**Task instructions**. Below are entries; copy exactly the lines from the one with "Na2B2Se7 (space group" through the one with "Ho2Ni3B6 (space group", both included, and leave out the rest.

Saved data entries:
SrCuScS3 (space group Cmcm, #63) | r2SCAN meta-GGA | volume 20.1 Å³ per atom
LiRa2Fe2N3 (space group C2/c, #15) | r2SCAN meta-GGA | net moment 0.00 μB per atom
Na2B2Se7 (space group C2/c, #15) | r2SCAN meta-GGA | volume 24.0 Å³ per atom [lab value: volume = 23.54 Å³/atom (diffraction)]
TlSrNpBr6 (space group P-31c) | r2SCAN+U | field gradient Vzz (Br) -7.82 ×10²¹ V/m² | field gradient's asymmetry (Br) 0.73 | quadrupole coupling size (Br) 58.4 MHz | highest NQR line (Br) 31.7 MHz
FeRhGa2 (space group P4/mmm, #123) | r2SCAN meta-GGA | log moment slope with log volume 1.39 | hydrostatic bulk modulus 158 GPa
Ho2Ni3B6 (space group Cmmm, #65) | r2SCAN meta-GGA | states at the Fermi level 0.32 per eV per atom
C10H16O5 (space group P1, #1) | r2SCAN+rVV10 | mean Bader charge (C) 0.45 e | mean Bader charge (H) 0.07 e | mean Bader charge (O) -1.13 e
Li3NbO4 (space group Pmn21) | HSE06 hybrid DFT | calculated least direct gap 7.12 eV | calculated band gap with spin-orbit coupling 6.93 eV
Sr2PdZn3 (space group Pmm2, #25) | r2SCAN meta-GGA (remark: metallic, and in good metals electrons carry most of the heat) | bulk over shear modulus 2.54 | longitudinal sound speed 3.55 km/s | transverse sound speed 1.81 km/s | mean sound speed 2.02 km/s | Debye temperature 207 K | minimum lattice thermal conductivity 0.47 W/(m K)
TaPd4Zn5 (space group P4/mmm, #123) | r2SCAN meta-GGA | mean Bader basin volume (Ta) 17.0 Å³ | mean Bader basin volume (Pd) 16.6 Å³ | mean Bader basin volume (Zn) 11.9 Å³
Ti2IrAu (space group P4/mmm, #123) | r2SCAN meta-GGA | mean interband ε2 from 800 to 2500 nm 40
Nb2Zn (space group P42/mnm, #136) | r2SCAN meta-GGA | electrons per atom (filled shells, Nb 4d) 4.5 | band centre from the Fermi level (filled shells, Nb 4d) -1.80 eV | electrons per atom (filled shells, Zn 3d) 9.9 | band centre from the Fermi level (filled shells, Zn 3d) -7.16 eV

Simulation summary

BaMg2O3 (Immm) by r2SCAN+U ΔSCF => Stokes shift ΔS for Ce³⁺ ions 0.18 eV
Ca4MgAl2Si3O14 (P1), site: Ca1 by r2SCAN+U ΔSCF => Stokes shift ΔS for Ce³⁺ ions 0.32 eV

**Result for this task**.
Na2B2Se7 (space group C2/c, #15) | r2SCAN meta-GGA | volume 24.0 Å³ per atom [lab value: volume = 23.54 Å³/atom (diffraction)]
TlSrNpBr6 (space group P-31c) | r2SCAN+U | field gradient Vzz (Br) -7.82 ×10²¹ V/m² | field gradient's asymmetry (Br) 0.73 | quadrupole coupling size (Br) 58.4 MHz | highest NQR line (Br) 31.7 MHz
FeRhGa2 (space group P4/mmm, #123) | r2SCAN meta-GGA | log moment slope with log volume 1.39 | hydrostatic bulk modulus 158 GPa
Ho2Ni3B6 (space group Cmmm, #65) | r2SCAN meta-GGA | states at the Fermi level 0.32 per eV per atom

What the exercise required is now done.